▸ Activity
According to the text on configuring data valuation with Shapley values, which two things does every semi-value method, such as ShapleyValuation, require?

▸ Exercise text
————

The third and final component is the scoring function. It can be anything like accuracy or \(R^2\) , and is set, in the simplest way, by passing a string from the standard sklearn scoring methods to the SupervisedScorer class. Please refer to that documentation on information on how to define your own scoring function.

We collect validation dataset, model and scoring function into an instance of ModelUtility .

utility = ModelUtility(
    model=GradientBoostingRegressor(n_estimators=3, random_state=random_state),
    scorer=SupervisedScorer(
        "neg_mean_absolute_error", test_data=val_dataset, default=0.0
    ),
    show_warnings=False,
)

Now we configure the valuation method. Shapley values were popularized for data valuation in machine learning with Truncated Monte Carlo Shapley , which is a Monte Carlo approximation of the Shapley value that uses a permutation-based definition of Shapley values and truncates the iteration over a given permutation after the marginal utility drops below a certain threshold. For more information on the method, see Ghorbani and Zou (2019) or pydvl's documentation .

Like every semi-value method, ShapleyValuation requires a sampler and a stopping criterion. For the former we use a PermutationSampler , which samples permutations of indices and computes marginal contributions incrementally. By using RelativeTruncation , the processing of a permutation will stop once the utility of a subset is close to the total utility. Finally, the stopping condition for the whole algorithm is given as in the TMCS paper: we stop once the total change in the last 100 steps is below a threshold.

————

▸ Exercise data
Compound  System  Method  Remark  Energy of the heaped or upright form less the flat-lying form [eV]
a 5-atom Ni cluster on Ag(111)  unreacted with the surface  RPBE  the same calculation in r2SCAN+rVV10 missed its lab check  -0.24
a 3-atom Mg cluster on graphene  unreacted with the surface  DFT (PBEsol)  the same calculation in r2SCAN+rVV10 missed its lab check; the heaped form may be barely stable, or a saddle  0.03
Ta_4/ML-WSe2 (ML = monolayer)  unreacted with the surface  HSE06+D3(BJ)//r²SCAN+rVV10  the same calculation in r2SCAN+rVV10 missed its lab check  -0.94
Cu6 cluster adsorbed on clean TiC(100)  unreacted with the surface  DFT (PBEsol)  the same calculation in r2SCAN+rVV10 missed its lab check  0.28
a 6-atom Cu cluster on α-cristobalite SiO2(101) with 4.9 F per nm²  unreacted with the surface  rev-vdW-DF2  the same calculation in r2SCAN+rVV10 missed its lab check  0.13
Pt2/Pt(111)  unreacted with the surface  RPBE  the same calculation in r2SCAN+rVV10 missed its lab check  1.62
a 5-atom Pt cluster on bare θ-TaN(0001), ending in Ta  unreacted with the surface  RPBE  the same calculation in r2SCAN+rVV10 missed its lab check  2.41
a 3-atom Mo cluster on bare Si0.5Ge0.5(100), with buckled dimers (p(2×2))  unreacted with the surface  DFT (PBEsol)  the same calculation in r2SCAN+rVV10 missed its lab check; an atom lies within the surface; may include a change of the surface itself; rests on an intact structure that is metastable against reacting with the surface; the flat form isn't level  -0.35
α-Al2O3(0001)-supported W_2 cluster (bare support)  unreacted with the surface  DFT (PBEsol)  the same calculation in r2SCAN+rVV10 missed its lab check; the heaped form may be barely stable, or a saddle  1.47
Al3 cluster adsorbed on clean InP(110)  unreacted with the surface  DFT (PBEsol)  the same calculation in r2SCAN+rVV10 missed its lab check; may include a change of the surface itself; the flat form isn't level  0.89
cluster of 4 W atoms on freestanding single-layer MoS2 with one S vacancy per 16 top-layer S sites  unreacted with the surface  HSE06+D3(BJ)//r²SCAN+rVV10  the same calculation in r2SCAN+rVV10 missed its lab check; rests on an intact structure that is metastable against reacting with the surface; the flat form isn't level  -0.72
5-atom tin cluster supported on bare β-Mo2N(001)  unreacted with the surface  RPBE  the same calculation in r2SCAN+rVV10 missed its lab check  0.73
5-atom Pt nanocluster on the CH3-capped Si(111) surface, one CH3 per top Si atom  unreacted with the surface  rev-vdW-DF2  the same calculation in r2SCAN+rVV10 missed its lab check; a larger cell may hold a lower, longer shape; rests on an intact structure that is metastable against reacting with the surface; the flat form may be barely stable, or a saddle  -0.69
a 6-atom Sn cluster on W(110)  unreacted with the surface  r²SCAN+rVV10  this method missed its lab check; a larger cell may hold a lower, longer shape  1.41
α-MoO3(010)-supported Cu_6 cluster (bare support)  unreacted with the surface  rev-vdW-DF2  the same calculation in r2SCAN+rVV10 missed its lab check; may include a change of the surface itself  0.11
a 5-atom Ti cluster on bare MgO(100)  unreacted with the surface  r²SCAN+rVV10  this method missed its lab check  -0.96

{"formula": "tetragonal Ba₃VO₅", "sg": "I4/mcm, No. 140", "case": "La substituting for Ba (10-fold site), sublattice concentration 1/12", "xc": "GGA-PBEsol", "ΔE_sub [eV]": 0.33}
{"formula": "trigonal TiVMo₂N₄", "sg": "P3m1, No. 156", "case": "Sn substituting for vanadium, sublattice concentration 1/4", "xc": "mBEEF", "remark": "doubtful: it includes the strain energy of another functional's geometry", "ΔE_sub [eV]": 5.52}
{"formula": "orthorhombic Ca₂CoNi₃As₄", "sg": "C222, No. 21", "case": "Fe substituting for Ni (4-fold site), sublattice concentration 1/9", "xc": "MACE-MPA-0 (machine-learned potential)", "ΔE_sub [eV]": 0.39}
{"formula": "InGa5Sb6", "sg": "P2", "case": "Ti substituting for Ga (site 2 of 3), 1 in 10", "xc": "DFT-LDA", "remark": "doubtful: it includes the strain energy of another functional's geometry", "ΔE_sub [eV]": 1.20}
{"formula": "ScAuSnS2Se", "sg": "Cmcm", "case": "As substituting for Se, 1 in 6", "xc": "HSE", "ΔE_sub [eV]": 1.65}
{"formula": "orthorhombic TaIr", "sg": "Pmma, No. 51", "case": "W substituting for Ir (site 1 of 2), sublattice concentration 1/12", "xc": "HSE", "ΔE_sub [eV]": 1.95}
{"formula": "arsenic dioxide", "case": "Br substituting for O (site 1 of 3) in a sheet, sublattice concentration 1/16", "xc": "LAK", "remark": "doubtful: it includes the strain energy of another functional's geometry", "ΔE_sub [eV]": 1.22}
{"formula": "CoPSe", "sg": "P21/c", "case": "S substituting for P, 1 in 8", "xc": "r²SCAN", "ΔE_sub [eV]": 0.61}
Calculated properties

Zr2AgAuZn4 intermetallic (Amm2, No. 38) by DFT-LDA (remark: doubtful: it includes the strain energy of another functional's geometry) → ZrAuZn2–ZrAgZn2 mixing energy (Cmcm endmembers as reference) 0.628 meV per atom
formula, space group, case, theory, remark, result, measured
ordered Mg0.2Hg0.8Se, F222, -, r2SCANh, -, calculated widest gap near the Fermi level 0.331 eV; calculated gap between filled and empty levels 0.331 eV, -
Y2CoAl4Ge2, I4/mmm, -, DFT (LDA), -, density of states within about 0.2 eV of the Fermi level 0.249 states/eV per atom, -
Ca3 Cu1 Mg1 Se5, Imm2, -, DFT-r2SCAN, -, volume 23.4 Å³ per atom, -
chalcopyrite CuGaTe2, -, "Mn substituting for Ga, 1 in 10", r2SCANh, -, calculated widest gap near the Fermi level 0.928 eV; largest spin moment on one atom 4.344 μB, "undoped CuGaTe2 (chalcopyrite, I-42d): band gap = 1.18 eV"
As1 Cu1 Pd1 Sb1 Sr1, P4/nmm, "(100) surface, 4.5 Å film", PBEsol+DMFT, -, largest lasting moment of a d shell in the paramagnet 0.019 μB; largest instantaneous moment of a d shell 0.652 μB; mass enhancement of the quasiparticles 1.006, -
CaAlSiO4F, C2/c, "Ni substituting for Al, 1 in 6", TASK, -, net spin moment of the cell 3.01 μB; largest spin moment on one atom 2.084 μB, -
Al3 Rh2 Ru1, P4/mmm, -, DFT-HSE06, -, density of states within about 0.4 eV of the Fermi level 0.195 states/eV per atom, -
Al3 Co1 Cu1 Ni1, P4mm, "(110) surface, 8.1 Å film", DFT-PBEsol, -, mean distance to the nearest neighbour 2.430 Å; distance between the film's outermost nuclei 6.280 Å; shortest distance between two atoms 2.348 Å, -
Ca2 O7 Ru2, I4_1/amd, "P substituting for O (next to 2 Ru), 1 in 28", DFT (LDA), -, density of states within about 0.4 eV of the Fermi level 0.580 states/eV per atom, -
Co4 Mo1 Nb1, P-6m2, -, DFT-r2SCAN, -, lattice constant a 4.674 Å; lattice constant c 7.646 Å, -
Al1 B2 Fe2, Cmmm, -, DFT (LDA), -, density of states within about 0.4 eV of the Fermi level 0.481 states/eV per atom; spin polarisation near the Fermi level -11.76 %; largest spin moment on one atom 1.290 μB, "ordered moment = 1.3 μB (for Fe, at 8 K, by neutron diffraction, on a powder)"
MoSi2-type OsAl2, -, "(001) surface, 16.6 Å film", DFT-r2SCAN, -, surface energy 2.14 J/m², -
fluorite-type PtAl2, Fm-3m, "Ge substituting for Pt, 1 in 16", DFT-HSE06, doubtful, substitution energy 2.09 eV, -
P1 Rb6 Te5 Zn3, P1, middle pair, DFT (LDA), doubtful: it includes the strain energy of another functional's geometry, interaction energy of the pair (negative for attraction) -0.063 eV, -
M-YTaO4, C2/c, "Sr substituting for Ta, 1 in 4", DFT-HSE06, -, calculated widest gap near the Fermi level 2.844 eV; calculated gap between filled and empty levels 0.200 eV; net spin moment of the cell 3 μB; largest spin moment on one atom 0.606 μB, undoped YTaO4 (C2/c): band gap = 5.0 eV (transmittance)
Cd2 Se3 Zn1, P31m, "(10-10) surface, 12.6 Å film", HISS, -, ionization potential 6.70 eV, -
Ru2 W1 Zn1, Fm-3m, -, PET-OMat-S (machine-learned potential), -, energy of formation -0.10 eV per atom, -
Cu2 Sn4 Sr3, C2/m, "(110) surface, 8.5 Å film", BEEF-vdW, -, work function 3.72 eV, -
Li2 O4 Se1, P4_122, -, DFT-PBEsol, doubtful, energy of formation -1.41 eV per atom, "Li2 O4 Se1 (R-3): formation enthalpy = -1127.7 kJ/mol (single crystal, 298.15 K, solution calorimetry)"
SrH4N2, I41/amd, "(110) surface, 5.8 Å film", DFT (LDA), -, calculated band gap 2.41 eV, -
O4 Pu1 Sr1, R-3m, "(11-20) surface, 3.9 Å film", LDA+U, -, net moment 0.33 μB per atom, -
Li9NS3, Pm-3m, "neutral N-on-S antisite, 52-atom cell", DD-r2SCANH, doubtful, calculated widest gap near the Fermi level 2.752 eV, -
In2 Mg1 Sc3, P-3m1, "(10-10) surface, 8.6 Å film", DFT-PBEsol, -, calculated band gap 0.00 eV, -
Bi1 La3 Sn4, I4/mcm, "Sb substituting for Bi, 1 in 4", DFT-r2SCAN, -, substitution energy -0.56 eV, -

Within DFT-r2SCAN, SrPtUO6 (#163) is found to have an electron effective mass of 49.00 m_e.
Within r²SCAN+U, pyroxene LiGe2VO6 is found to have an electron effective mass of 26.00 m_e.
Ga2AmSe4 (#66) was studied in r²SCAN+rVV10, where its electron effective mass equals 0.33 m_e.
CsLaCdSe3 (Cmcm) was studied in r²SCAN+rVV10, where its electron effective mass equals 0.31 m_e.
(H3O)SO3F (#62) was studied in r²SCAN+rVV10, where its electron effective mass equals 0.57 m_e.
K2PuO3 (C2/m) was studied in DFT-r2SCAN, where its electron effective mass equals 13.00 m_e.
Within DFT-r2SCAN, Cs2V2O6·H2O (Pbcm) is found to have an electron effective mass of 7.60 m_e.
Rb3Ac3PaSe8 (#166) was studied in r²SCAN+rVV10, where its electron effective mass equals 6.60 m_e.
Within r²SCAN+rVV10, KSrNbSe4 (#11) is found to have an electron effective mass of 1.20 m_e.
Within r²SCAN+rVV10, Ge3Cl5F (#8) is found to have an electron effective mass of 0.83 m_e.
Within r²SCAN+U, LiMgMoCl6 (P-31c) is found to have an electron effective mass of 11.00 m_e.
Within DFT-r2SCAN, Sr5Ge2N6 (C2/c) is found to have an electron effective mass of 0.31 m_e.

————

▸ Response to the task
A sampler and a stopping criterion.